* [INSTRUCTIONS FOR THE TASK]:
According to the text about cruising the St. Lawrence, at which marina did the travelers tie off at night before they decided to stay out on the river?

* [DOCUMENT SECTION]:

Fleuve Saint-Laurent


-----We cruised down the St. Lawrence from Keewadin State Park in New York. So, we didn't use any launch ramps or camp ashore along the Canadian portion of the St. Lawrence.


-----We tied off nights at the Keewaydin State Park marina. Nice folks there. The inside slips were quiet spots. Soon, however, the nomadic urge struck. "Let's stay out on the river," El suggested. "Then we don't have the 'string' pulling us back to the marina every evening. We'll see more of the river and feel her pulse." So we loaded up on provisions and started out.

-----"Head up the river, or down?" I queried as we cleared the buoy by the marina entrance.

-----"Well, it's a coin toss - let's head down on the American side. Traveling counterclockwise, we can circumnavigate by returning on the Canadian." El and Magellan have much in common, and they both enjoy running counter the norm.

-----We turned to starboard, little realizing it would be a month before we "returned on the Canadian." We found some delightful anchorages amongst the islands, protected from wakes, other boats, and even from lights ashore. We wandered into a channel, one small-boat wide. Surprisingly, it is well marked by numbered buoys. We were later told it is the smallest (in length, width, and depth) navigable channel marked by the Coast Guard.

* [DATASET SECTION]:
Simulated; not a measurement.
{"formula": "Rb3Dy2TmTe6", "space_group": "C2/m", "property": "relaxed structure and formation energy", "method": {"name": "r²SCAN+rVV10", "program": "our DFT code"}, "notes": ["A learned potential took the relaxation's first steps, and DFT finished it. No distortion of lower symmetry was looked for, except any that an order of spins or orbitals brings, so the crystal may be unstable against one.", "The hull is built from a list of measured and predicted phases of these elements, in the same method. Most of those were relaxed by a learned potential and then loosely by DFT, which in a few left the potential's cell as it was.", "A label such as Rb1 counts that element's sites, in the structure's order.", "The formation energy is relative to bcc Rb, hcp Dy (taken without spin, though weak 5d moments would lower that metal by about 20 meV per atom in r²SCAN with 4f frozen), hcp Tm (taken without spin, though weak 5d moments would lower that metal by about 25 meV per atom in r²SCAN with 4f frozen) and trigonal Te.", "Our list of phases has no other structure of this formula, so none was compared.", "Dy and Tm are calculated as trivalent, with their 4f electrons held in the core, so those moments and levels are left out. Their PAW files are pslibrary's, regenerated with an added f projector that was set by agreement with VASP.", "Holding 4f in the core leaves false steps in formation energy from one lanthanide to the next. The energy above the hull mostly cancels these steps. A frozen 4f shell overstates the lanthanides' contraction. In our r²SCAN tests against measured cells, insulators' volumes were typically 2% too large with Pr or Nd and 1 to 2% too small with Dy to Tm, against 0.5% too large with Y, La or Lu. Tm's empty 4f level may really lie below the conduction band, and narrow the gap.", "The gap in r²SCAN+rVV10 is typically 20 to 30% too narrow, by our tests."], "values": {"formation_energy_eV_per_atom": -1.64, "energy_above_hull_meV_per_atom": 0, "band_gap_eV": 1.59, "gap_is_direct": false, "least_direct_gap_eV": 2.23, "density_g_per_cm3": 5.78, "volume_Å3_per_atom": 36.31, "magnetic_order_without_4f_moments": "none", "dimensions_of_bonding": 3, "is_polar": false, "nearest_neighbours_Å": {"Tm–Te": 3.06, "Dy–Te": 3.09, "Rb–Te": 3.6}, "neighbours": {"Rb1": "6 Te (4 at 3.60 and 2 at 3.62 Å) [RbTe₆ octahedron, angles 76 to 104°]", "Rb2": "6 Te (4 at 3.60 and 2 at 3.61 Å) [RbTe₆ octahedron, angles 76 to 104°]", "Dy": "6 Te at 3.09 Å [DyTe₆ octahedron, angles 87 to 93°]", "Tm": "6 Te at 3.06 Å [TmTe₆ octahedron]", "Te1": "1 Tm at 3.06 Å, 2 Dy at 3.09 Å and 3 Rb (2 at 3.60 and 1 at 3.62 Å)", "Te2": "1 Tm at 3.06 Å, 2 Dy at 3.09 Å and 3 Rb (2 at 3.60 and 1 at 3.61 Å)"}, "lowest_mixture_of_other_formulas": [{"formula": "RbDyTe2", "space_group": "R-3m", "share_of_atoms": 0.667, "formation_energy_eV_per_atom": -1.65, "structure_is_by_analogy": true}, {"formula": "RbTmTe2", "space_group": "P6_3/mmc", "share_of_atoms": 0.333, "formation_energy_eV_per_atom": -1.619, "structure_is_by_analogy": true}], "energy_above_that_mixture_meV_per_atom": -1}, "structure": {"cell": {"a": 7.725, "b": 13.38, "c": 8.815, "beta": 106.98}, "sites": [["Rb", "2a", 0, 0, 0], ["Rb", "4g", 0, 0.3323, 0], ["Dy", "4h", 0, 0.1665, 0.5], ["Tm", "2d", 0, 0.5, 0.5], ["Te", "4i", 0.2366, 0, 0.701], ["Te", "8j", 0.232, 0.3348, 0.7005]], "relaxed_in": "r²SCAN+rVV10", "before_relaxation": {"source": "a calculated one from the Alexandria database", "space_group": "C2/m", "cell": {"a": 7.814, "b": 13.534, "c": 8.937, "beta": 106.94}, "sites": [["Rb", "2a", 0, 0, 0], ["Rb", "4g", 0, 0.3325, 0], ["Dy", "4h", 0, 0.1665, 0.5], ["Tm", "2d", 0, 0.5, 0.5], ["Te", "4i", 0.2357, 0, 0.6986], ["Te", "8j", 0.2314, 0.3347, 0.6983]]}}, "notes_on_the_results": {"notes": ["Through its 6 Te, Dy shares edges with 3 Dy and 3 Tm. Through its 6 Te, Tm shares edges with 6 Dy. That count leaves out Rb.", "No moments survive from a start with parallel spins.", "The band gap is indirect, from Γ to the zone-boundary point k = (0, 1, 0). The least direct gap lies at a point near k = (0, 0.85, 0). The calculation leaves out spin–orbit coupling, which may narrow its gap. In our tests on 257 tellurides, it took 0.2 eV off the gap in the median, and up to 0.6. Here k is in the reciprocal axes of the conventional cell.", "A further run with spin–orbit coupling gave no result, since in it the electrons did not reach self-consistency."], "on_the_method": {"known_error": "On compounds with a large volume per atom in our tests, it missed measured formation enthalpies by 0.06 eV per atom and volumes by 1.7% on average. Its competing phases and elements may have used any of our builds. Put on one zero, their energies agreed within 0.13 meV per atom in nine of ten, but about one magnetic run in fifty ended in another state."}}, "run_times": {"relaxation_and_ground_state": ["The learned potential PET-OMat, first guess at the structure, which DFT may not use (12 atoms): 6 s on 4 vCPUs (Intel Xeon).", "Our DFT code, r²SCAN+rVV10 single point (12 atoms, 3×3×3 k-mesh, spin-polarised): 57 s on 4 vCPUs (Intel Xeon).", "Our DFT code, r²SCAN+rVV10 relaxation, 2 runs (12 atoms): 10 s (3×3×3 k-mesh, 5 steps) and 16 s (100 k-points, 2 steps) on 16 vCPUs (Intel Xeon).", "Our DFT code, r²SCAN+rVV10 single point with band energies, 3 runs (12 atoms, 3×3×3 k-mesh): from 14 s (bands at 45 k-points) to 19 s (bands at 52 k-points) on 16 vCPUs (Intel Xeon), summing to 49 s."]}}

* [ANSWER TO THE EXERCISE]:
The Keewaydin State Park marina.